DX Chogokin YF-30 Chronos by Bandai (Available From HobbyLink Japan – HLJ.com)
Following the unboxing, here is our review of Bandai’s DX Chogokin YF-30 Chronos as seen in the PS3 game Macross 30. As this is a Macross variable fighter, expect a lot of fun transformation and this toy handles the various modes really well too.
The name Chronos comes from the Greek god of time, which is likely to do with Macross 30’s timeline spanning narrative and setting. It’s also an apt name for pretty much any Macross variable fighter toy, as to transform them properly you want to take your time. Whilst this is currently the most advanced Macross toy from Bandai in terms of engineering to date, it is still something that has to be handled with care.
This is not to say it is fragile, far from it, but the detailing and sculpt are of a very high standard. This means taking care to transform the YF-30 will pay dividends in keeping the toy in pristine condition. Thankfully, Bandai has thought the same and released two very helpful videos on how to transform the toy.
As this is a chogokin, you can expect a good amount of sturdy diecast throughout the toy. This is especially true for the crucial inner joints used in transformation. Considering the amount of effort that has clearly gone into getting the transformation right, we hope Shoji Kawamori would be proud. In any case, on with the review!
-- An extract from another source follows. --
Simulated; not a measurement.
{"material": "Pm-3m ScAl₃(111) on Fd-3m MgRh₂O₄(111)", "family": "metals on semiconductors and insulators", "design": {"substrate": "MgRh2O4", "film": "ScAl3", "fit": 1}, "method": "One abrupt interface between two stoichiometric slabs in vacuum, at 0 K, with the film strained to the substrate. Indices are on the axes of each space group's standard setting. Each crystal was relaxed beforehand in r²SCAN+rVV10 in VASP. The learned potential PET-MAD ranked its faces and endings, and with D3 chose the arrangement, and but for magnetic metals and some other magnets set the film's thinning and inner displacements and each slab's far face, which DFT holds as they are. r²SCAN+rVV10 in our DFT code (PAW, 480 eV, dipole correction) relaxed up to 6 Å on each side of the interface, and the same atoms of each slab alone, for up to three pairs of endings. The values are those of the pair with the highest work of separation less the cost of its two cuts, which is the potential's less what the bare slabs gain in DFT. Band edges are those of the unstrained bulk crystals in HSE06, plus any spin–orbit shift from r²SCAN in VASP, lined up by the atoms' potentials in each slab's middle, and followed to the interface along any field there.", "check_against_measurements": {"summary": "The barriers were compared with published measurements on 249 pairs, whatever face was measured and with a pair's two barriers related by its measured gap, and were 0.45 eV off for electrons and 0.53 for holes (root mean square), with the largest misses on wide gaps. Their differences between two substrates under one metal beat predicting none, though for electrons only narrowly without the gaps of over 5 eV, but those between two metals on one substrate didn't: they were 0.44 eV off against 0.38, though 70% of those measured at 0.2 eV or more had the right sign. The works were compared with those of 62 pairs, mostly from liquid drops on ceramics or glass and then raised by 28% (the median by which the solid metals' calculated surface energies exceed their liquids' measured surface tensions), and were 0.76 J/m² too high on average, most of all on nitrides, SiC and diamond, and their differences were worse than predicting none (1.04 against 0.54 J/m²). The dipole is unchecked. Where two metals' barriers were calculated to differ by 0.65 eV or more, the measured difference was typically a third of that, so a ranking of metals is the calculation's, and may not hold in real contacts. The 25 electron barriers that were calculated at 0.6 eV or less, with 1.5 eV or more for holes, were 0.5 eV too low on average. About a fifth of the library was added after this comparison: most of its magnets, ordered alloys and semimetals, every crystal of over 24 atoms, and those with Pr, Nd or a noble gas. Eleven electron barriers with those metals, seven of them Cr's, were then 0.77 eV off, or 0.43 without Cr on BN, which was 2.2 eV too low. Three more were stopped unfinished.", "properties": {"electron barrier": {"bar": "missed, with an error in a change of substrate of 0.63 eV, against a bar of 0.40 and 1.31 for predicting no change", "least_change_taken_as_resolved": "0.65 eV"}, "hole barrier": {"bar": "missed, with an error in a change of substrate of 0.80 eV, against a bar of 0.40 and 1.71 for predicting no change", "least_change_taken_as_resolved": "0.8 eV"}}, "failed": {"a barrier's change between two metals on one substrate": "an error of 0.44 eV, against a bar of 0.40 and 0.38 for predicting no change", "work of separation": "an error in a change of 1.04 J/m², against a bar of 0.45 and 0.54 for predicting no change"}}, "known_limit": "Against measurements of liquid metals on crystals with a gap, this method's works of separation did worse than predicting no change. They are those of ideal, clean faces, and can be many times the measured ones, above all on diamond, SiC and nitrides. Our DFT code often warns that a k-mesh, which is shifted off Γ, lacks the crystal's symmetry. For 107 bulk crystals with that warning, the HSE06 gaps were within 0.1 eV of VASP's. Its effect on the slabs is untested.", "warnings": ["Nothing tests how far the two crystals would react in time, or whether this interface could be grown. Other faces, endings or oxygen contents can give very different values."], "caution": "Some of these results are doubtful; see the notes after them.", "substrate": {"formula": "MgRh2O4", "space_group": "Fd-3m", "lattice_lengths_A": [8.526, 8.526, 8.526], "face": "(111)", "cells_in_the_ending": 2, "outer_planes_before_relaxing": "Rh, Mg₂ at 0.6 Å, O₈ at 1.3 Å, Rh₆ at 2.5 Å", "on_the_relaxed_bare_face": "each element's outermost atom lies at a depth of 0.0 Å for Rh, 1.1 Å for Mg and 1.3 Å for O", "hse06_gap_eV": 3.12, "r2scan_rvv10_gap_without_spin_orbit_coupling_eV": 1.57, "spin_orbit_coupling_included": true, "bare_ionisation_energy_eV": 4.89, "bare_electron_affinity_eV": 1.77}, "film": {"formula": "ScAl3", "space_group": "Pm-3m", "lattice_lengths_A": [4.079, 4.079, 4.079], "face": "(111)", "cells_in_the_ending": 1, "outer_planes_before_relaxing": "ScAl₃, ScAl₃ at 2.4 Å", "on_the_relaxed_bare_face": "each element's outermost atom lies at a depth of 0.0 Å for Al and 0.1 Å for Sc", "note": "The lattice lengths are the unstrained crystal's, and the bare levels the strained film's.", "bare_work_function_eV": 4.3}, "fit": "2 cells of ScAl₃(111) on 2 of MgRh₂O₄(111), with [10-1] along [1-10], in 63.0 Å² and 180 atoms; the film is strained by +4.5% and +4.5% in the plane and −1.7% along its normal", "values": {"electron_barrier_eV": 0.26, "hole_barrier_eV": 2.86, "work_of_separation_J_per_m2": 3.29, "shortest_distance_across_A": 1.84, "interface_dipole_eV": 2.27}, "standard_errors": {"electron_barrier_eV": 0.16, "hole_barrier_eV": 0.16, "interface_dipole_eV": 0.16}, "definitions": {"electron_barrier_eV": "The substrate's conduction edge less the Fermi level.", "hole_barrier_eV": "The Fermi level less the substrate's valence edge.", "work_of_separation_J_per_m2": "The energy to part the interface into two relaxed slabs, with the film still strained.", "shortest_distance_across_A": "The shortest distance between an atom of the substrate and one of the film.", "interface_dipole_eV": "How far joining raises the film's levels against the substrate's, from where a common vacuum level puts them.", "standard_errors": "Rough allowances for tied endings, a field in a slab, charge in r²SCAN's bands or a semimetal's gap on the k-mesh. They aren't statistical, and leave out the method's own error."}, "search": ["the learned potential PET-MAD, with D3's dispersion, relaxed 32 placings, and has a work of separation of 3.54 J/m² for this one", "MgRh₂O₄(111) is made neutral by a partly filled outer plane, and ends, before relaxing and in 2 cells of its face, in Rh, Mg₂ at 0.6 Å, O₈ at 1.3 Å, Rh₆ at 2.5 Å", "ScAl₃ ends, before relaxing and in one cell of its face, in ScAl₃, ScAl₃ at 2.4 Å"], "other_endings": [], "bonding": "shortest distance across 1.84 Å (Al–O, the film's atom first); contacts within 1.17 times their covalent radii and 0.7 Å of both atoms' shortest: Al–O 7.9 per nm² at 1.84–1.97 Å, Sc–O 3.2 per nm² at 2.04–2.06 Å, Al–Rh 4.8 per nm² at 2.27–2.41 Å, Sc–Rh 1.6 per nm² at 2.86 Å", "structure": {"cell_A": [[-3.015, 5.221, 0.0], [-9.044, -5.221, 0.0], [0.0, 0.0, 48.0]], "symbols": "Rh Mg Mg O O O O O O O O Rh Rh Rh Rh Rh Rh O O O O O O O O Mg Mg Rh Rh Mg Mg O O O O O O O O Rh Rh Rh Rh Rh Rh O O O O O O O O Mg Mg Rh Rh Mg Mg O O O O O O O O Rh Rh Rh Rh Rh Rh O O O O O O O O Mg Mg Rh Rh Mg Mg O O O O O O O O Rh Rh Rh Rh Rh Rh O O O O O O O O Mg Mg Rh Rh Mg Mg O O O O O O O O Rh Rh Rh Rh Rh Rh O O O O O O O O Mg Mg Rh Sc Al Al Al Sc Al Al Al Sc Al Al Al Sc Al Al Al Sc Al Al Al Sc Al Al Al Sc Al Al Al Sc Al Al Al Sc Al Al Al Sc Al Al Al", "substrate_atoms": 140, "positions_from_the_learned_potential_A": [[-9.07, 1.72, 6.59], [-3.06, 5.19, 7.65], [-6.01, 0.01, 7.63], [-1.6, 0.93, 8.05], [-10.42, 0.94, 7.87], [-3.01, 3.37, 8.05], [-7.68, 0.94, 7.84], [-4.45, 0.91, 8.06], [-6.04, -1.9, 7.84], [-6.03, 3.48, 8.07], [-9.05, -1.74, 8.06], [-7.54, -2.61, 9.07], [-7.54, 2.61, 9.07], [-9.05, -0.01, 9.07], [-4.51, 2.61, 9.09], [-1.52, 2.6, 9.08], [-3.01, 0.01, 9.08], [-9.05, 1.74, 10.2], [-3.01, 1.74, 10.22], [-10.41, -0.91, 10.27], [-4.63, 4.29, 10.29], [-9.01, -3.34, 10.27], [-4.43, -0.97, 10.27], [-7.66, -0.94, 10.24], [-6.07, 1.87, 10.27], [-3.02, 5.22, 10.94], [-6.02, 0.0, 10.95], [-6.03, 3.48, 11.54], [-9.04, -1.74, 11.55], [-9.04, 1.74, 12.17], [-3.01, 1.74, 12.17], [-7.65, -2.54, 12.83], [-4.41, -2.54, 12.83], [-9.04, -0.13, 12.83], [-4.64, 2.68, 12.83], [-10.44, -2.54, 12.83], [-3.01, -0.13, 12.83], [-12.06, 0.0, 12.92], [-6.03, -0.0, 12.92], [-4.52, -0.87, 14.01], [-4.52, 4.35, 14.01], [-6.03, 1.74, 14.01], [-10.55, -0.87, 14.01], [-7.54, -0.87, 14.01], [-9.04, -3.48, 14.01], [-6.03, 3.48, 15.1], [-9.04, -1.74, 15.1], [-7.42, 0.8, 15.2], [-10.67, 0.8, 15.2], [-6.03, -1.61, 15.2], [-1.39, 0.8, 15.2], [-4.64, 0.8, 15.2], [-3.01, 3.61, 15.2], [-9.04, 1.74, 15.86], [-3.01, 1.74, 15.86], [-12.06, 0.0, 16.48], [-6.03, 0.0, 16.48], [-6.03, 3.48, 17.09], [-9.04, -1.74, 17.09], [-4.64, -0.8, 17.75], [-1.39, -0.8, 17.75], [-6.03, 1.61, 17.75], [-10.67, -0.8, 17.75], [-7.42, -0.8, 17.75], [-9.04, -3.61, 17.75], [-9.04, 1.74, 17.85], [-3.01, 1.74, 17.85], [-1.51, 0.87, 18.94], [-10.55, 0.87, 18.94], [-3.01, 3.48, 18.94], [-7.54, 0.87, 18.94], [-4.52, 0.87, 18.94], [-6.03, -1.74, 18.94], [-12.06, 0.0, 20.03], [-6.03, 0.0, 20.03], [-4.41, 2.54, 20.12], [-7.65, 2.54, 20.12], [-3.01, 0.13, 20.12], [-7.42, -2.68, 20.12], [-1.62, 2.54, 20.12], [-9.04, 0.13, 20.12], [-6.03, 3.48, 20.78], [-9.04, -1.74, 20.78], [-9.04, 1.74, 21.4], [-3.01, 1.74, 21.4], [-12.06, 0.0, 22.01], [-6.03, 0.0, 22.01], [-1.62, 0.94, 22.68], [-10.44, 0.94, 22.68], [-3.01, 3.35, 22.68], [-7.65, 0.94, 22.68],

Each of the modes are handled as per the game model, which is no real surprise as it’s very likely that the game assets were used in the creation of this toy. The sculpt is pretty much flawless, too. The detailing across the toy is also very good and the pilot figure is a nice, though somewhat basic, touch. The gunpod attaches to the missile pod at the rear and as such locks the missile pod down, as in game you can flip the missile pod up in fighter mode.
The interesting change in this design though is how the arms are handled. Normally on most variable fighters the arms fit between the legs. As the missile pod takes up that space, the arms now slide along the outside legs. To hide the hands, a compartment in the legs opens and the lower arms also clip into the wing. Hard points are present across both wings but currently there aren’t any missiles available to attach (though these will be likely released in a later webshop exclusive).
In addition to various hands, some partially articulated, there is also a spare pair of antenna for the head. The gunpod also opens up into sniper mode, as per the game. The real party piece is the missile pod though. Both sides have individually opening hatches and the whole pod can be easily detached, too. The arm connector for the missile pod is almost entirely made of diecast, too, which is a good piece of design in regards to durability.
The new torso joint is also a nice touch and allows both GERWALK and battroid modes to strike some pretty novel poses. This is made even more awesome by the addition of a very capable stand, also included with the toy.
Overall this is a very well-made toy and despite its size and weight is still quite a sleek- looking figure once transformed. Even if you haven’t played the game the YF-30 Chronos has come from, this is probably the finest variable fighter toy Bandai has produced. It comes thoroughly recommended to any and all fans of Macross as well as toy collectors who appreciate quality engineering and sleek transformation sequences.